Leonardo da Vinci, whose bastard-status prevented him from receiving classical education (which was probably an advantage because it forced him to observe the world rather than be bound to the Greek mindset of conceiving the world according to models) also comes to mind. John Harrison, a carpenter who taught himself clock-making, invented the marine chronometer,(which established longitude), revolutionising navigation in the 18th century. All of these people, including Wright, were laypeople. All of these people worked with their hands.

Wright actually put a premium on manual labour and stressed its relation to one's development as a person or as an artist. In his apprenticeship programme at Taliesen, pupils learnt by doing--and this included working in the fields, preparing meals, and maintaining the property. Wright told his students that it was as important for them to work with their hands, read poetry, cook, and listen to music, as it was to study great architectural works. In a similar way, T. S. Eliot describes the 'heterogeneous ideas' that create the unified experience in the poetry of John Donne:

The ordinary man falls in love, or reads Spinoza, and these two experiences have nothing to do with each other, or with the noise of the typewriter or the smell of cooking; in the mind of the poet these experiences are always forming new wholes.


Like Donne, Wright viewed his craft as a spiritual process, involving the cooperation of the natural with the supernatural. Donne often discusses the rectification of reason, the transformation or elevation of one's natural reason to a higher plane, contingent upon belief in God. In other words, belief in God is basically super-sizing your reason.

Conversely, Wright viewed nature as being rectified by humanity, or what he called organic architecture; 'a reinterpretation of nature’s principles as they had been filtered through the intelligent minds of men and women who could then build forms which are more natural than nature itself'.

Wright bucked the trend of industrial architecture, of modernism with all its machinery, dominating and subduing nature. He instead turned to craft; the spiritual space of a building, the craftsman's hands on the piece, the harmony between humanity and nature. Wright's philosophical commitment to architecture that is generated by its surroundings has made his horizontal planes practically iconic, and can be seen in his treatment of the boulders at Falling Water. Nature is not interrupted, nor is it displaced.

Lovely. It sounds like Wright had much in common with Donne. It also seems that his stint in Japan influenced him with a lot of Eastern thought about our place in nature, and body and mind and harmony stuff. So what's the problem? I guess i'm confused by a guy whose aesthetic is morally grounded but his actions were so scandalous and immoral.
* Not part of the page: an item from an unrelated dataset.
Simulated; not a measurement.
{"formula": "Y2MgRh5Si2", "space_group": "P4/mbm", "property": "optical response and colour of a metal", "method": {"name": "r²SCAN", "program": "dft", "known_error": "In our tests on 21 metals, its reflectance near 633 nm missed the measured one by 4 percentage points in the median, but by 19 to 28 in copper, TiN and AuAl₂, and in an earlier test by 38 in VN."}, "notes": ["The spectrum is that of independent particles, without local fields or spin–orbit coupling. The free electrons' damping isn't calculated, but taken as 0.1 eV. The transitions between bands are smeared by 0.1 eV, and their lifetimes, which would smooth peaks and dips, are left out.", "A reflectance is a flat surface's at normal incidence, and the colour is that of its mirror reflection in daylight. They and ε are means over polarisations. The film is free-standing and has that mean ε, and the sunlight is AM1.5G. The sphere is far smaller than the wavelength, and a value for a range is a mean over photon energy.", "The lowest plasmon is taken as the first energy at which ε₁ rises through zero with an ε₂ under 2, or under 5 if that zero is sharp. The strongest peak of energy loss can lie far higher. Over 8 eV ε₁ often grazes zero, so the plasmon can be many eV wide, and another zero could have counted. Its energy hasn't been tested against measurement."], "values": {"unscreened_plasma_energy_of_free_electrons_eV": 3.43, "least_unscreened_plasma_energy_over_polarisations_eV": 1.76, "polarisation_of_plasmon_and_onset": "along c", "lowest_plasmon_eV": 13.43, "interband_onset_eV": null, "reflectance_percent": {"450 nm": 41, "550 nm": 55, "633 nm": 59, "650 nm": 59}, "permittivity_at_633_nm": {"ε1": -3.9, "ε2": 17}, "interband_ε2": {"0.5 eV": 60, "0.75 eV": 42, "1 eV": 34, "1.25 eV": 28, "1.5 eV": 25, "2 eV": 16, "3 eV": 8.6, "5 eV": 9.2}, "plasmonic_quality_−ε1/ε2_at_633_nm": 0.23, "colour_CIELAB": {"L*": 79, "a*": -1, "b*": 14, "C*": 14}, "sunlight_absorbed_by_an_opaque_piece_percent": 43, "daylight_through_a_10_nm_film_percent": 31, "width_of_hyperbolic_range_eV": 0.0, "absorption_of_a_small_sphere_in_water_um2_per_um3": {"400 to 700 nm": 21, "700 to 1350 nm": 4.9}, "mean_interband_ε2_from_800_to_2500_nm": 36}, "structure": {"cell": {"a": 9.835, "c": 3.406}, "sites": [["Y", "4g", 0.1747, 0.6747, 0], ["Mg", "2a", 0, 0, 0], ["Rh", "2c", 0, 0.5, 0.5], ["Rh", "8j", 0.0693, 0.2176, 0.5], ["Si", "4g", 0.376, 0.876, 0]], "relaxed_in": "r²SCAN", "starting_structure": "a calculated one from the Alexandria database"}, "ground_state": {"method": "r²SCAN", "program": "dft", "energy_above_hull_meV_per_atom": 2, "magnetic_order": "none"}, "notes_on_the_results": {"notes": ["The free electrons' plasma energy is 3.43 eV (1.8 across c and 5.4 along c). The plasmon is given for light polarised along c, where the crystal conducts best. That polarisation's ε₁ first rises through zero at 2.89 eV, but with an ε₂ of 6.1 that is too damped to count as a plasmon. The lowest zero that is sharp, or has little loss, is the plasmon at 13.43 eV.", "For light polarised along c, the ε₂ of the transitions between bands is already over 1 at 0.3 eV, the lowest energy that is looked at, so no onset is given. A clear window, in which it stays under 1 just above the plasmon, is looked for only where the plasmon lies under 5 eV.", "At 633 nm, by axis, ε is 1.1 + 19i across c and −14 + 13i along c. Depending on the polarisation, it reflects 52% across c and 73% along c, a contrast of 21 points.", "The absorption of a small sphere of it in water has no strong, clear peak between 0.5 and 5 eV, but rises to 54 μm² per μm³ by 5 eV. The sphere's plasmon needs ε₁ near −3.5 and a small ε₂.", "From 0.3 eV, the lowest energy that is looked at, to 2.07 eV, ε₁ is negative for one polarisation and positive for another, and that is the widest of several such stretches. But to count as hyperbolic it has to be larger in size than ε₂ in both, and no such range is 0.05 eV wide. Within that stretch it comes nearest at 0.45 eV, where ε is 16 + 62i across c and −96 + 91i along c."]}, "run_times": {"this_property": ["r²SCAN single point with independent-particle optics (20 atoms, 224 k-points, 112-point k-mesh for the optics, 298 bands, k·p interpolation between the k-points): 4.8 min on 4 vCPUs (Intel Xeon)."]}}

The debate about morality's place in art, or as Benjamin Constant called it, l'art pour l'art (art for art's sake) has been discussed by people such as Baudelaire, Flaubert, Mallarme, Wilde, Ruskin, Whistler, and loads of others. I've rattled them off like they're distant family members, but i've only read them superficially--click here for a more in-depth synopses. A few weeks ago, i attended a conference on early modern English thought, and was blown away by a paper about the impact of Paradise Lost on Kant's moral philosophy. It restored my faith in what initially drew me to literature, and though we (perhaps anachronistically) may disagree with much of what 17th century religious writers have to say, there is little doubt in my mind that they genuinely sought a moral life. As for Wright, i don't want to justify him. And only trite things come to mind about how someone with such a nice philosophy could be a total d-nozzle. Like the greater the person the greater temptations, so i suppose he just gave in to his. But that doesn't quite cut it. Thoughts, anyone? Bueller?